(REQUIRED ACTION): Of all the lines below, return only those starting with the line holding "r²SCAN gives monoclinic" and going on through the line holding "N12 gives Ti3AlGa", exactly as written.

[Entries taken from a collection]
•••

Calculated properties

formula  space group  system  functional  remark  result
Mg2CdHgZn2Te6  P2  +1.2% biaxial strain in the (001) plane  DFT (PBEsol)  -  strain-induced change in total energy 2.016 meV atom⁻¹; half-trace of the in-plane stress tensor (compression negative) 0.938 GPa
cubic GaAlY₆C₂  Fm3̄m  -  HSE06 hybrid DFT  -  E_f -0.60 eV per atom
tetragonal Ag₄Ti₃Sc  I4mm  -  RPA@r2SCAN  -  E_f -0.06 eV per atom
orthorhombic Y₂S₂Se  Immm  -  WC  -  hole effective mass (harmonic mean over directions) 0.627 m0
2H delafossite CuYO₂  -  at 5 GPa  HSE06+BSE  -  lowest direct exciton binding energy 0.854 eV; n(589 nm) with excitonic effects 2.381
Nb5Ru  P4/mmm  -0.8% uniaxial strain along [100]  PET-OMat-S (machine-learned potential)  -  strain-induced change in total energy 0.587 meV atom⁻¹; uniaxial stress (tension positive) -1.356 GPa
CdSc2Se4  P-42m  -  TASK  -  calculated E_gap 2.80 eV
cubic PdZnP  F4̄3m  -  MACE-MPA-0 (machine-learned potential)  -  bulk modulus B 100 GPa
orthorhombic Ga₂In₂Mg₄SrBa  Amm2  -  r2SCAN meta-GGA  -  a-axis length 6.676 Å; b-axis length 6.654 Å; c-axis length 12.13 Å; crystal density 4.260 g/cc; avg. NN distance rNN 2.924 Å
perovskite AlTi₃C  -  -  OFR2  -  mean density of states in a window of roughly ±0.4 eV centred on EF 0.664 states/eV per atom
monoclinic Cd₂Hg₂Se₃Te  Pm  -0.75% biaxial strain in the (100) plane  PET-OMAD-S+D3(BJ) (machine-learned potential)  without LO-TO splitting  maximum zone-center phonon frequency (no LO-TO splitting) 201 cm^-1
rhombohedral TaScSr₂O₆  R3̄  -  r2SCAN meta-GGA  -  crystal density 6.295 g/cc; avg. NN distance rNN 2.110 Å; a-axis length 5.718 Å; c-axis length 13.89 Å; average Ta-site bond length (6 nearest neighbors) 1.986 Å
tetragonal CuPtTi  P4/nmm  -  r2SCAN meta-GGA  -  E_f -0.63 eV per atom
trigonal InSnPSe  P3m1  -  r2SCAN+rVV10  -  electron effective mass m* 0.08 m0
monoclinic Au₄SnSiBi₄  Pm  -  DFT (PBEsol)  -  bulk modulus B 65 GPa
monoclinic CaSr₂BaSe₄  P2/m  -  r2SCAN meta-GGA  -  average Se-site bond length (6 nearest neighbors) 3.150 Å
DFT results

Q: What does SevenNet-l3i5 (machine-learned potential) give for HfZr2C3 (space group P3m1) ((0001) biaxial strain, ε = -0.8%) (remark: without LO-TO splitting)?
A: The highest optical phonon frequency at Γ is 572 cm⁻¹.

Q: What does WC give for VFeSb (space group P63/mmc) (+3% uniaxial strain along [1-100]) (remark: doubtful)?
A: The magnetic moment per atom is 0.00 μB per atom.

Task: estimate the DFT-HSE06 result for BaSrCaWO6 (space group Cm).
Answer: mean atomic volume 14.3 Å³/atom

Task: estimate the LAK result for Al2PSb (space group R3m) (-1.2% biaxial strain in the (0001) plane).
Answer: calculated smallest direct gap 1.046 eV

Task: estimate the HSE12s result for ordered CuAl0.5In0.5Se2 (space group I-4).
Answer: calculated Eg 1.69 eV

Task: estimate the HSE03 result for ordered Mg0.75Hg0.25Se (space group P-43m).
Answer: calculated Eg 2.11 eV

Q: What does DFT-HSE06 give for NaAlS2 (space group P-4m2)?
A: The calculated Eg is 3.55 eV.

Task: estimate the DFT-PBEsol result for Bi2OS2 (space group Ibam).
Answer: average high-frequency dielectric constant 14.98 and directionally averaged long-wavelength refractive index 3.871

Task: estimate the DFT-r2SCAN result for Lu2MnCo2 (space group Immm) (constrained to the Y2MnCo2 lattice) (remark: doubtful; without LO-TO splitting).
Answer: highest optical phonon frequency at Γ 192 cm⁻¹

Task: estimate the DFT-HSE06 result for BaIrRhO6 (space group P312) (+1% uniaxial strain along [0001], other dimensions held).
Answer: strain energy per atom 0.447 meV/atom and axial stress under uniaxial loading (tensile positive) 0.977 GPa

Experimentally, TiTe2 (P-3m1) has a band gap of 0 eV (metallic, no gap).
Q: What does HSEsol give for titanium ditelluride (space group P6_3/mmc)?
A: The calculated Eg is 0.00 eV.

Task: estimate the rVV10 result for ZrPt2S2Te4 (space group P3m1) ((0001) biaxial strain, ε = +1.5%).
Answer: mean atomic volume 25.4 Å³/atom

Task: estimate the DFT-r2SCAN result for AlB5N6 (space group R3).
Answer: Debye temperature (elastic) 1574 K

Task: estimate the SevenNet-0 (machine-learned potential) result for ordered In0.6Al0.4As0.2Sb0.8 (space group R3m) ((10-10) biaxial strain, ε = +1%).
Answer: frequency of the lowest Γ-point optical mode (negative values denote imaginary frequencies) 25.52 cm⁻¹

Task: estimate the DFT-HSE06 result for Ti4CuAl5 (space group P-6m2) (remark: without LO-TO splitting).
Answer: highest optical phonon frequency at Γ 345 cm⁻¹

Q: What does evGW0@PBEsol give for SnPS3 (space group R-3)?
A: The calculated Eg is 2.30 eV.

Calculated properties

With RPBE//rev-vdW-DF2, we obtain for the reaction NiCl* → Ni* + Cl* on Ni/Si-terminated NiSi(111) (remark: the saddle has no imaginary mode on a rigid slab; the surface itself rearranges; the barrier may be too low, as DFT didn't follow the whole path) an activation barrier from the adsorbed reactant of 0.57 eV.
Calculations on *CH₃NH₂ → *CH₂NH₂ + *H over Ru(101̄1) with optB88-vdW//rev-vdW-DF2 (remark: the same calculation in rev-vdW-DF2 missed its lab check) yield an activation barrier from the adsorbed reactant of 0.68 eV and an energy of the transition state relative to the gas-phase reactant of -0.76 eV.
Calculations on the elementary step chain-C6* → CCCC* + C2* over Ir(111) (chain-C6: a chain of bare carbon atoms) with optB88-vdW//rev-vdW-DF2 (remark: the same calculation in rev-vdW-DF2 missed its lab check) yield an activation barrier from the adsorbed reactant of 2.21 eV.
Calculations on the reaction SiCH3* → CH3* + Si* on Si-terminated PtSi(011) (axes b < a < c) with r²SCAN+rVV10//rev-vdW-DF2 (remark: the same calculation in rev-vdW-DF2 missed its lab check) yield an activation barrier from the adsorbed reactant of 1.53 eV.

MS0 predicts that the (0001) surface of Mn3C2 (R-3c) (8.8 Å film) has a net magnetization of 1.49 Bohr magnetons per atom.
GGA-PBEsol predicts that the (10-10) facet of rhombohedral Pd5Ni (R32) (d_slab = 8.1 Å) has a net magnetization of 0.46 Bohr magnetons per atom.
LDA gives the (1 0 0) facet of tetragonal CaCo2As2 (P4/nmm) (d_slab = 6.1 Å) a net magnetization of 0.00 Bohr magnetons per atom.
HSE gives a (110) film of PdNi4 (about 8 Å thick ({210} on the underlying cubic axes)) a net magnetization of 0.81 Bohr magnetons per atom.
GGA-PBEsol gives monoclinic Mn3V2PtC2 (Cm) a net magnetization of 0.09 Bohr magnetons per atom.
BEEF-vdW gives the (100) surface of Ni3In (I4/mmm) (3.8 Å film) a net magnetization of 0.29 Bohr magnetons per atom.
r²SCAN predicts that ErPd2In (Fm-3m) has a net magnetization of 0.76 Bohr magnetons per atom.
r²SCAN predicts that SrFeO6I (P312) (remark: not the ground state; doubtful: two programs disagree under PBEsol) has a net magnetization of 0.56 Bohr magnetons per atom.
PBEsol+SOC gives SrIrRhO6 (P312) a net magnetization of 0.01 Bohr magnetons per atom.
HSEsol gives the (0 1 0) facet of monoclinic Co2Hf3Ge4 (C2/m) (d_slab = 7.9 Å) a net magnetization of 0.32 Bohr magnetons per atom.
AM05 gives Ni5Co3Cu3 (Cm) a net magnetization of 0.69 Bohr magnetons per atom.
r²SCAN predicts that the (110) surface of NiTaO4 (I41md) (11.6 Å film) has a net magnetization of 0.17 Bohr magnetons per atom.
BEEF-vdW predicts that cubic MnCu2Ga (Fm-3m) has a net magnetization of 0.88 Bohr magnetons per atom.
HSEsol gives a (100) slab of LaVO3 (roughly 8 angstroms thick) (remark: not the ground state) a net magnetization of 0.40 Bohr magnetons per atom.
r²SCAN gives monoclinic Pt4Ni5 (C2/m) a net magnetization of 0.65 Bohr magnetons per atom.
HISS predicts that the (1 0 0) facet of tetragonal Cs2MnF2Cl4 (I4/mmm) (d_slab = 13.8 Å) has a net magnetization of 0.33 Bohr magnetons per atom.
N12 gives Ti3AlGa (Cm) a net magnetization of 0.02 Bohr magnetons per atom.
GGA-PBEsol predicts that a sheet of HfVS2TeSe has a net magnetization of 0.19 Bohr magnetons per atom.
LDA predicts that the (1 0 1) facet of ThCr2Si2-type LaCo2P2 (d_slab = 7.1 Å) has a net magnetization of 0.00 Bohr magnetons per atom.
r2SCAN+D3(BJ) predicts that HfTiVSe6 (Cm) has a net magnetization of 0.14 Bohr magnetons per atom.
HSE gives the (1 0 0) facet of tetragonal UIr2Ge2 (P4/nmm) (d_slab = 8.3 Å) (remark: not the ground state) a net magnetization of 0.43 Bohr magnetons per atom.
r²SCAN gives the (001) surface of Pb2RuBiO6 (P21/c) (8.3 Å film) (remark: not the ground state) a net magnetization of 0.30 Bohr magnetons per atom.
HSE predicts that YMoW3Cu3O12 (R-3) has a net magnetization of 0.00 Bohr magnetons per atom.
HSE predicts that the (1 0 0) facet of tetragonal Pt4Ni3Sn (I4/mmm) (d_slab = 7.8 Å) (remark: doubtful: the cells may be in different spin or electronic states, so their differences needn't come from the stated change) has a net magnetization of 0.52 Bohr magnetons per atom.
GGA-PBEsol gives the (11-20) facet of rhombohedral IrCo2NiGa4 (R-3m) (d_slab = 4.1 Å) a net magnetization of 0.13 Bohr magnetons per atom.
r²SCAN predicts that the (1 1 0) facet of tetragonal TiMnAl2 (P4/mmm) (d_slab = 3.9 Å) has a net magnetization of 1.17 Bohr magnetons per atom.
LDA gives the (1 1 0) facet of tetragonal MgFe4Rh5 (P4/mmm) (d_slab = 4.2 Å) a net magnetization of 1.65 Bohr magnetons per atom.
r²SCAN gives the (1 1 0) facet of tetragonal Co4Pt5Zn (P4/mmm) (d_slab = 7.6 Å) a net magnetization of 0.99 Bohr magnetons per atom.
r2SCAN+D3(BJ) gives VSnS4 (C2/m) a net magnetization of 0.15 Bohr magnetons per atom.
GGA-PBEsol gives the (0 1 0) facet of orthorhombic CrFe2Rh3 (Cmmm) (d_slab = 5.6 Å) (remark: doubtful) a net magnetization of 0.99 Bohr magnetons per atom.
TASK gives a (101) film of CaCoSb2 (about 8 Å thick (on the ordered crystal's own axes)) a net magnetization of 0.33 Bohr magnetons per atom.
HSE predicts that the (11-20) facet of trigonal FeCoNi2 (P-3m1) (d_slab = 7.4 Å) has a net magnetization of 1.70 Bohr magnetons per atom.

Pt2NiPdGe4 in Pm, no. 6, (1+1) SL / PET-OMat-S (machine-learned potential) / energy of formation: -0.4 eV/atom
WSSe, freestanding sheet / PBE+D3(BJ) / energy of formation: -0.6 eV/atom
TiTe2, freestanding sheet / PBE+D3(BJ) / energy of formation: -0.5 eV/atom
Ti2SiPb in Pmmm, no. 47 / r²SCAN (remark: doubtful: it includes the strain energy of another functional's geometry) / energy of formation: -0.1 eV/atom
Ag3Au3InSn in P3m1, 2 + 2 superlattice / PBEsol / energy of formation: -0.1 eV/atom
VS2, sheet / PBE+D3(BJ) / energy of formation: -0.9 eV/atom
WReP2 in Pmm2, no. 25 / PET-OMAD-S (machine-learned potential) / energy of formation: -0.3 eV/atom
Ta2NbCrP4 in Pmm2, 1 + 1 superlattice / PET-OMat-S (machine-learned potential) / energy of formation: -0.8 eV/atom
Ti2WMoSi4 in Pmm2 / PET-MAD-S 1.6 (machine-learned potential) / energy of formation: -0.3 eV/atom
ordered Hf0.5Ti0.5TaNbC3 in P3m1, no. 156, (1+1) SL / PBEsol / energy of formation: -0.8 eV/atom
HfPdCdZn in Pmmm, no. 47 / PBEsol / energy of formation: -0.3 eV/atom
PtSe2, sheet / SevenNet-0+D3(BJ) (machine-learned potential) / energy of formation: -0.2 eV/atom
YScAl2N4 in Cm, no. 8 / PBEsol (remark: doubtful: it includes the strain energy of another functional's geometry) / energy of formation: -1.7 eV/atom
ordered ZrSnS2Se0.5Te1.5 in Cm, no. 8, (1+1) SL / SevenNet-0 (machine-learned potential) / energy of formation: -0.8 eV/atom
ordered Sn0.5Ge0.5Se0.25S0.25Te0.5 in Pm, no. 6, (1+1) SL / LDA (remark: doubtful: it includes the strain energy of another functional's geometry) / energy of formation: -0.2 eV/atom
Fe2Pt4CuNi in Pmma, 2 + 2 superlattice / MACE-MPA-0 (machine-learned potential) / energy of formation: -0.2 eV/atom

•••

(TASK SOLUTION):
r²SCAN gives monoclinic Pt4Ni5 (C2/m) a net magnetization of 0.65 Bohr magnetons per atom.
HISS predicts that the (1 0 0) facet of tetragonal Cs2MnF2Cl4 (I4/mmm) (d_slab = 13.8 Å) has a net magnetization of 0.33 Bohr magnetons per atom.
N12 gives Ti3AlGa (Cm) a net magnetization of 0.02 Bohr magnetons per atom.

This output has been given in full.